We'll know this is true when [metrics].
Examples
Weak hypothesis: "Changing the button color might increase clicks."
Strong hypothesis: "Because users report difficulty finding the CTA (per heatmaps and feedback), we believe making the button larger and using contrasting color will increase CTA clicks by 15%+ for new visitors. We'll measure click-through rate from page view to signup start."
Good Hypotheses Include
- Observation: What prompted this idea
- Change: Specific modification
- Effect: Expected outcome and direction
- Audience: Who this applies to
- Metric: How you'll measure success
Test Types
A/B Test (Split Test)
- Two versions: Control (A) vs. Variant (B)

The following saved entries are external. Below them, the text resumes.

β-Si3N4(0001) passivated by 6.0 NH2 and 6.0 NH per nm², etch step (*N)2SiF2 + H2(g) → (*N)SiHF2 + *NH (H2 breaking the Si-N back bond; once the site has reacted with 1 HF; the site also has a dative bond to *NH2), 1.50 nm² supercell by r2SCAN+rVV10 -> interatomic Si-H distance in the activated complex (bond made by the reaction) 1.71 Å, interatomic N-H distance in the activated complex (bond made by the reaction) 1.33 Å, H···H separation in the transition state, a bond that is broken 1.01 Å, Si-N separation at the saddle point (bond broken in the reaction) 2.14 Å, lower bound on the imaginary frequency of the first-order saddle point 1153 cm-1
hexagonal AlLu3Ni8 (space group P6_3/mmc, No. 194), at the r2SCAN equilibrium geometry by r2SCAN + SOC -> specific Sharvin conductance, (0001) plane 0.454 ×10¹⁵ S/m², specific Sharvin conductance, (10-10) plane 0.308 ×10¹⁵ S/m², specific Sharvin conductance, (11-20) plane 0.314 ×10¹⁵ S/m², specific Sharvin conductance, (10-11) plane 0.335 ×10¹⁵ S/m²
reduced-density amorphous InGaZnO4 (ρ = 4.75 g cm⁻³), O atom (bonded to 3 In; 3.01 Å from the defect) at an O vacancy (charge 0; the missing O was bonded to 2 In and 1 Ga; nearest metals In at 1.5 Å, Ga at 1.9 Å, Zn at 3.0 Å, In at 3.1 Å and Ga at 3.4 Å) by r²SCAN (remark: such values missed their lab check; a learned potential made the glass; includes a lasting rearrangement of the glass) -> ¹⁷O NMR quadrupolar coupling parameter C_Q 4.42 MHz, EFG asymmetry parameter η 0.79
cubic NTi (space group Fm-3m, No. 225) by r2SCAN+rVV10 on rescaled r2SCAN geometries -> ΔH_f -2.02 eV per atom; vs lab value: formation enthalpy -336 kJ/mol (NaCl type, 298 K)
monoclinic O2Zr (space group P2_1/c, No. 14), point defect F_{O}, charge 0, spin 1/2, on the O site with 3 Zr at a mean 2.09 Å, about C1 symmetry, nucleus: Zr with 7 O at 2.06 to 2.29 Å, 5.73 Å from the atom with the most spin by PBEsol on HSE06 geometries (remark: hardly checked against measurements for such a metal; the orbital term is left out, and may be large; the isotropic part lacks core polarization) -> axial hyperfine parameter b of ⁹¹Zr (defined by A∥ = a + 2b) 0.63 MHz
OH- and H-passivated Si(100)-2×1 (one of each per dimer, OH lining one side of the row and H the other), surface Si atom (bonded to O and 2 Si, and to F of the adsorbate; 1.3 Å below the adsorbate-free surface's top heavy atom) beside reacted NF3 (split into N (on Si) and 3 × F (on Si)), coverage = 0.85/nm2 by r2SCAN on r2SCAN+rVV10 geometries (remark: other products may be lower) -> initial-state Bader charge of Si (no core hole) 1.13 e, Bader charge on Si in the core-hole state, including the charge of the hole 0.75 e
1/2 Sn2F4(s) → SnF2(g), molecules joined by long bonds, space group C2/c, 4 formula units per primitive cell by rev-vdW-DF2 (remark: this method missed its lab check on differences between like compounds; this functional's sublimation energies depend on the pseudopotentials) -> E_sub (no ZPE or thermal corrections) 161.0 kJ mol⁻¹, heat of sublimation at 298 K 157.0 kJ mol⁻¹
CoSi2, (335) surface, fluorite structure, unreconstructed, terrace ending in a whole Si-Co-Si layer, vicinal to (111), third lowest-energy edge termination in PBEsol at midway chemical potentials, whose least coordinated atom is Co with 4 neighbours, with 1 fewer Si atom per period than the crystal and its terraces would have by PBEsol (remark: not checked against measurements) -> electron work function 4.66 eV
gaseous AlF(OH)2, name: fluorodihydroxoaluminium by ωB97M-V without VV10//ωB97X-D3(BJ) (remark: not checked against measurements) -> static isotropic electronic polarizability α_iso 4.52 Å3
Al-doped Rh(110) (one substitutional dopant, site 1.2 Å below the surface) by r2SCAN+rVV10 on rescaled rev-vdW-DF2 geometries (remark: the same calculation in rev-vdW-DF2 missed its lab check on pure metals) -> formation energy of substitutional Al on the Rh site (referenced to the elemental solids) -2.25 eV
NH3 on the bare Y2O3(111) surface, bixbyite structure, not dissociated, surface concentration 0.52E14 cm-2 by r2SCAN+rVV10 -> adsorbate net charge from Bader analysis 0.01 e, change in vacuum level on adsorption -0.30 eV
a single Ni adatom at an A step (with a square microfacet) of Ru(0001) by PBEsol -> first-neighbour Ru distance at the step foot 2.41 Å, Bader charge at the step's foot 0.00 e, magnitude of the Hirshfeld-partitioned spin moment at the step foot 0.00 μ_B
non-crystalline SiO2 with 4.1 surface OH groups per square nanometer, reaction O-[C5H13O2Si]* + MoO2Cl2 → O-MoOCl2(O[C5H13O2Si])* at a full inhibitor layer of trimethoxy(propyl)silane (bound by Si(nPr)(OMe)3 + H* → SiC5H13O2* + CH4O; 2.8 per nm²), less one molecule per cell,, surface cell area 1.45 nm² by ωB97M-V//r2SCAN+rVV10 (remark: not checked against measurements; one patch of a glass that a learned potential made; the slab has a lower form) -> final-state energy with products adsorbed, relative to reactants at infinite separation -0.16 eV
bare TiN(100) vs. a-SiO2, σ(OH) = 4.1 nm⁻², initial uptake of RuO4 after the inhibitor butylphosphonic acid (100 Pa; a layer with a one-molecule gap in each cell wherever it stays), p_precursor = 10 Pa by transition-state theory on r2SCAN+rVV10 (no better than guessing on published processes) (remark: this method missed its lab check on sticking probabilities; first steps on ideal surfaces, not a film's selectivity; one patch of a glass that a learned potential made; the slab has a lower form; this approach missed its lab check on selectivity; uptake on TiN(100) is rough) -> log10 of the uptake rate ratio, TiN(100) versus SiO2, 150 °C 9.6, log10 of the uptake rate ratio, TiN(100) versus SiO2, 250 °C 8.5, log10 of the uptake rate ratio, TiN(100) versus SiO2, 350 °C 7.6
an isolated pair of neutral Cr and Ga atoms, lowest electronic state found by scalar-relativistic r2SCAN -> highest occupied one-electron energy level at an internuclear separation of 2 Å -3.55 eV, highest occupied one-electron energy level at an internuclear separation of 2.2 Å -3.36 eV, highest occupied one-electron energy level at an internuclear separation of 2.4 Å -3.62 eV
bulk Si (Fd-3m) containing As_Si defects at a site fraction of 1.85% (9.2×10²⁰ cm⁻³), ordered neutral dopants, r2SCAN lattice parameters of the pristine host, site symmetry -43m by r²SCAN (remark: not checked against measurements) -> avg. NN bond length at the As atom 2.430 Å, displacement of the As atom from its ideal lattice site 0.00 Å, mean nearest-neighbour distance at the substitution site in the pristine host 2.357 Å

- Single change between versions
- Most common, easiest to analyze
A/B/n Test
- Multiple variants (A vs. B vs. C...)
- Requires more traffic
- Good for testing several options
Multivariate Test (MVT)
- Multiple changes in combinations
- Tests interactions between changes
- Requires significantly more traffic
- Complex analysis
Split URL Test
- Different URLs for variants
- Good for major page changes
- Easier implementation sometimes
Sample Size Calculation
Inputs Needed
- Baseline conversion rate: Your current rate
- Minimum detectable effect (MDE): Smallest change worth detecting
- Statistical significance level: Usually 95%
- Statistical power: Usually 80%
Quick Reference
| Baseline Rate | 10% Lift | 20% Lift | 50% Lift |
|---|---|---|---|
| 1% | 150k/variant | 39k/variant | 6k/variant |
| 3% | 47k/variant | 12k/variant | 2k/variant |
| 5% | 27k/variant | 7k/variant | 1.2k/variant |
| 10% | 12k/variant | 3k/variant | 550/variant |
Formula Resources
- Evan Miller's calculator: https://www.evanmiller.org/ab-testing/sample-size.html
- Optimizely's calculator: https://www.optimizely.com/sample-size-calculator/
Test Duration
Duration = Sample size needed per variant × Number of variants
───────────────────────────────────────────────────
Daily traffic to test page × Conversion rate
Minimum: 1-2 business cycles (usually 1-2 weeks) Maximum: Avoid running too long (novelty effects, external factors)
Metrics Selection
Primary Metric
- Single metric that matters most
- Directly tied to hypothesis
- What you'll use to call the test
Secondary Metrics
- Support primary metric interpretation
- Explain why/how the change worked
- Help understand user behavior
Guardrail Metrics
- Things that shouldn't get worse
- Revenue, retention, satisfaction
- Stop test if significantly negative
Metric Examples by Test Type
Homepage CTA test:
- Primary: CTA click-through rate
- Secondary: Time to click, scroll depth
- Guardrail: Bounce rate, downstream conversion
Pricing page test:
- Primary: Plan selection rate
- Secondary: Time on page, plan distribution
- Guardrail: Support tickets, refund rate
Signup flow test:
- Primary: Signup completion rate
- Secondary: Field-level completion, time to complete
- Guardrail: User activation rate (post-signup quality)
Designing Variants
Control (A)
- Current experience, unchanged
- Don't modify during test
Variant (B+)
Best practices:
- Single, meaningful change
- Bold enough to make a difference
- True to the hypothesis
What to vary:
Headlines/Copy:
- Message angle
- Value proposition
- Specificity level
- Tone/voice
Visual Design:
- Layout structure
- Color and contrast
- Image selection
- Visual hierarchy
CTA:
- Button copy
- Size/prominence
- Placement
- Number of CTAs
Content:
- Information included
- Order of information
- Amount of content
- Social p
...